Now, I think Vidu is absolutely right to argue the traditional language is more helpful (necessary even), than Stott’s formulation. But it appears that without using the language of the tradition, Stott was nonetheless trying to affirm the heart of its teaching in this regard. God must present himself, his acts, his intentions in history in ways that are accommodated to our finite and situated being in such a way that we can best understand them. And this may involve apparent tension, paradox, and difficulty—but we must take care not to collapse it too quickly or write off some of the material. We must affirm both the “kindness and severity of God” without imagining that in God’s eternal being they are different realities, or that God must choose between different aspects of himself.

I guess what I’m saying is that I think Stott picked a fight with Forsyth (and the tradition) that he didn’t need to, since I’m fairly sure Forsyth would agree there’s a duality or strife in the historical presentation of God’s attributes despite the actual inner unity. But also, just for that reason, those more classically-inclined might ease their worries about Stott on this point.

Young Guns, Fathers, and Grandfathers

With that discussion in view, I’d like to turn to the issue of engaging our theological fathers and mothers.

Christopher Cleveland had an insightful article over at Mere Orthodoxy on the Trinity debate that frames the problem historically. Without summarizing the whole thing, he calls attention to the way an earlier generation of conservative, evangelical scholars were often trained by critical scholars who rejected the tradition, so they were less conversant and concerned with it. Instead, these Evangelical scholars focused on Biblical studies, exegesis, defending Scripture and basic orthodoxy against critical scholars, but in ways that tweaked some traditional doctrines in the process (e.g. upholding the Trinity, but using Eternal Subordination to distinguish the persons instead of traditional doctrines like Eternal Generation).
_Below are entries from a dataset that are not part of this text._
Simulation summary

| Compound | Symmetry | Case | Theory | Remark | Result |
|---|---|---|---|---|---|
| NbWSi2C4 | P3m1 | neutral Si vacancy (site 1 of 2), 32-atom cell, from the pure elements | r²SCAN+SOC | - | E_f 6.02 eV |
| Ag2AuIn | Imm2, #44 | - | GGA-PBEsol | doubtful | electronic density of states near the Fermi level (within about 0.4 eV) 0.294 states/eV per atom |
| SrSnTeO6 | P312 | (11-20) surface, 5.3 Å film | rVV10 | doubtful: it includes the strain energy of another functional's geometry | surface energy per unit area 1.18 J m-2 |
| Fe2BiSbO8 | Immm | - | HSE12 | not the ground state | net magnetization 0.83 μB per atom |
| (11-20) Co2PdNi surface | P-6m2, #187 | slab thickness = 6.4 Å | r²SCAN | - | surface energy per unit area 1.92 J m-2 |
| (010) CsRbAuP surface | Ama2, #40 | slab thickness = 19.0 Å | r²SCAN+D4 | - | electron affinity χ 1.94 eV |
| Mg2RhSi | P63/mmc, #194 | - | SCAN+rVV10 | doubtful: it includes the strain energy of another functional's geometry | ΔHf -0.63 eV/atom |
| Mg3Y3IrPt2 | P-62m, #189 | - | LDA | - | theoretical bandgap energy 0.00 eV |
| (10-10) Os2B3 surface | P63/mmc, #194 | slab thickness = 10.1 Å | r²SCAN | - | electron work function 5.20 eV |
| (101) La4YSn3 surface | I4/mcm, #140 | slab thickness = 13.9 Å | r²SCAN+SOC | - | electron work function 3.08 eV |
| Tl2MnSnCl6 | R-3 | - | GGA-PBEsol | not the ground state | θD^el 135.0 K |
| Sr5O4 | I4/m, #87 | barium incorporated on the strontium sublattice (5-fold site), 1/20 substitution | HSE | - | theoretical maximum bandgap in the neighbourhood of the Fermi energy 2.322 eV; theoretical energy gap between occupied and unoccupied states 0.454 eV |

Well, along comes a younger generation of theological students are being trained in a way that is more familiar (and sympathetic) to the classical categories and modes of theology developed in the Patristic, Medieval, and Reformed Orthodox periods (think the post-Muller Renaissance for scholastics). As they take advantage of the retrieval and ressourcement movements afoot, they take a look at some of their Evangelical “fathers” and find themselves frustrated at hasty dismissals of the tradition, or cringing at some of the newer formulations. They then begin engage in their “corrective”, or restorative project.

In which case, you end up having what looks like a bunch of young guns correcting respected, theological “fathers” on behalf of their “grandfathers.”

Since these sorts of debates and arguments seem increasingly inevitable, what ought we do? How should we proceed?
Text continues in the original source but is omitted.